Severance agreements are formed in various contexts and serve several purposes. For example, they can be negotiated by an employer and an employee as part of an orderly separation from employment, permitting an employee’s departure to be accomplished in an amicable manner. They also may arise when a company downsizes, with employees being offered a severance package as part of their involuntary termination. In this context they can cushion the blow associated with the loss of employment by providing a lump sum or periodic payments. This builds some good will for the company and allows them to go on with their business. Alternatively, when an agreement is extracted from an employer under the threat of litigation, a severance agreement can be a method of resolving a dispute without litigation.
An employee generally is not entitled to a severance agreement, as an employer is under no legal obligation to enter into one. The main exception is if the employer has an established severance plan which binds them to offer a settlement upon termination of employment. For a severance agreement to be valid, the employer must offer the employee something additional for the release from legal claims. It is not enough, for example, for an employer to ask for a release in exchange for wages, commissions, or vacation pay that the employee has already earned. Additionally, for the release to be enforceable the language must be explicit and clear, and the employee must be provided a fair opportunity to review it with a lawyer before the separation agreement is signed.
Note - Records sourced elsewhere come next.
amorphous Al2O3, reaction Al-O + CH3OH → Al-OCH3 + H-O of one molecule with one Al-O bond, at one 1.91 Å bond picked as typical, with the attacked Al bonded to 5 O, and the leaving O to 4 Al at angles of 91°, 92° and 156° to the bond
functional: rev-vdW-DF2 on r2SCAN+rVV10 geometries
remark: barely checked against measurements; a learned potential made the glass; other bonds change too; probably about 0.2 eV too low, to judge by coupled cluster on molecules; the search is unsure in glasses with a metal; the attacked bond doesn't fully break; includes a lasting rearrangement of the glass
transition-state energy (relative to the free gas and the empty glass): 4.42 eV

β-Si3N4(0001) with 6.0 OH and 6.0 NH per nm², reaction O-[C4H12NSi]* + Hf(NMe2)4 → O-Hf(NMe2)3* + [C4H12NSi]NMe2 (Hf(NMe2)4 = tetrakis(dimethylamido)hafnium) at a full inhibitor layer of bis(dimethylamino)dimethylsilane (bound by SiMe2(NMe2)2 + H* → SiC4H12N* + C2H7N; 2.0 per nm²), less one molecule per cell,, 1.50 nm² cell
functional: optB88-vdW//r2SCAN+rVV10
remark: not checked against measurements; a structure isn't fully relaxed; from a constrained structure, not a true saddle; the slab has a lower form; the true top may be higher
transition-state energy (relative to the separated reactants): 0.62 eV
activation barrier (from the adsorbed state): 2.05 eV

bare ruthenium(0001), reaction Ru(cymene)(chd) → Ru(cymene)* + chd* (Ru(cymene)(chd) = (1,3-cyclohexadiene)(p-cymene)ruthenium) at a full inhibitor layer of bis(dimethylamino)dimethylsilane (bound by SiMe2(NMe2)2 → SiC6H17N2* + ½ H2; 1.9 per nm²), simulation cell cross-section 1.57 nm²
functional: optB88-vdW//r2SCAN+rVV10
remark: not checked against measurements; the inhibitors move aside, over an unknown barrier; the top may be a constrained point on the way into the layer
transition-state energy (relative to the separated reactants): 3.85 eV
shift of the transition-state energy by the inhibitor (inhibited less uninhibited surface, each at its best site): 5.91 eV

dried a-SiO2 substrate with strained Si exposed at the surface and free OH at 1.4 groups/nm², reaction O-H* + HfCl4 → O-HfCl3* + HCl at a full inhibitor layer of aniline (bound by aniline → C6H6N* + H*; 1.4 per nm²), less one molecule per cell,, simulation cell cross-section 1.45 nm²
functional: HSE06-D3(BJ)//r2SCAN+rVV10
remark: not checked against measurements; one patch of a glass that a learned potential made; the slab has a lower form
transition-state energy (relative to the separated reactants): -0.25 eV
activation barrier (from the adsorbed state): 1.26 eV
shift of the transition-state energy by the inhibitor (inhibited less uninhibited surface, each at its best site): 0.16 eV
reaction energy (from the separated reactants to the adsorbed products): -0.87 eV
reaction energy (from the separated reactants to the separated products): -0.34 eV

amorphous Ta2O5 with 4.7 OH per nm², reaction O-H* + MoO2Br2 → O-MoO2Br* + HBr, 1.27 nm² cell
functional: HSE06-D3(BJ)//r2SCAN+rVV10
remark: r2SCAN+rVV10 missed its lab check on barriers; a lower path may exist; one patch of a glass that a learned potential made; the slab has a lower form
transition-state energy (relative to the separated reactants): -1.15 eV

a-HfO2 with an OH site density of 6.7 sites/nm², reaction O-H* + Hf(MeCp)2Me(OMe) → O-Hf(MeCp)2(OMe)* + CH4 (Hf(MeCp)2Me(OMe) = methoxo(methyl)bis(methylcyclopentadienyl)hafnium) at a full inhibitor layer of trimethoxy(propyl)silane (bound by Si(nPr)(OMe)3 + H* → SiC5H13O2* + CH4O; 2.5 per nm²), less one molecule per cell,, simulation cell cross-section 1.19 nm²
functional: ωB97M-V//r2SCAN+rVV10
remark: not checked against measurements; a spectator ligand has slipped on or left its metal; one patch of a glass that a learned potential made
transition-state energy (relative to the separated reactants): 0.94 eV
activation barrier (from the adsorbed state): 2.21 eV
shift of the transition-state energy by the inhibitor (inhibited less uninhibited surface, each at its best site): 1.43 eV

bare copper(111), reaction [C4H9S]* + Hf(OtBu)4 → OtBu* + [C4H9S]Hf(OtBu)3* (Hf(OtBu)4 = tetrakis(tert-butoxo)hafnium) at a full inhibitor layer of butanethiol (bound by BuSH → C4H9S* + ½ H2; 6.1 per nm²), simulation cell cross-section 1.48 nm²
functional: optB88-vdW//r2SCAN+rVV10
remark: not checked against measurements; a higher saddle may lie on the way; a surface atom is drawn up, over an unknown barrier; an inhibitor lifts off the surface, over an unknown barrier; an unconfirmed saddle
transition-state energy (relative to the separated reactants): 1.55 eV
activation barrier (from the adsorbed state): 2.45 eV

clean TiN(100) surface, reaction RuO4 → RuO4* (between the inhibitors) at a full inhibitor layer of benzotriazole (bound by benzotriazole → C6H4N3* + ½ H2; 5.0 per nm²), simulation cell cross-section 1.78 nm²
functional: optB88-vdW//r2SCAN+rVV10
remark: not checked against measurements; the top may be a constrained point on the way into the layer
transition-state energy (relative to the separated reactants): 2.37 eV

There is no standard formula for determining the amount of severance, as the negotiation for each agreement will be influenced by factors unique to each employment situation. Such factors include the length of employment of the employee, whether the employee is a salaried or an hourly worker, and the potential value of any of the employee’s potential legal claims against the employer. Although severance agreements tend to be more common among salaried employees, they can be negotiated by hourly workers as well.
An employment lawyer can serve an important role in the negotiation of a severance agreement. The lawyer can review the agreement and evaluate its likely effectiveness under the law. Plus, the lawyer can determine whether the employer has possibly violated any of the employee’s rights, evaluate any claims the employee may have against the employer, and then attempt to leverage a larger settlement for the employee based on these claims. It is not uncommon for a lawyer to review a separation agreement, ask some questions and then determine that the employee is owed a lot of money for overtime or other unpaid wages.
In determining whether or not to sign the severance, an employee should consider the potential value and likelihood of success of the claims compared to the severance package offered by the employer. Based on this comparison the employee can then decide whether to sign the severance agreement or to pursue a claim against the employer.
Most Illinois attorneys who review severance agreements charge a flat fee to do so, usually around $1,000. In some cases the lawyers that we recommend will waive this fee when it is clear that the employee is owed more money, but most people should expect to compensate the lawyer for their time. It typically takes two hours of time for a lawyer to review a document and discuss it with the employee.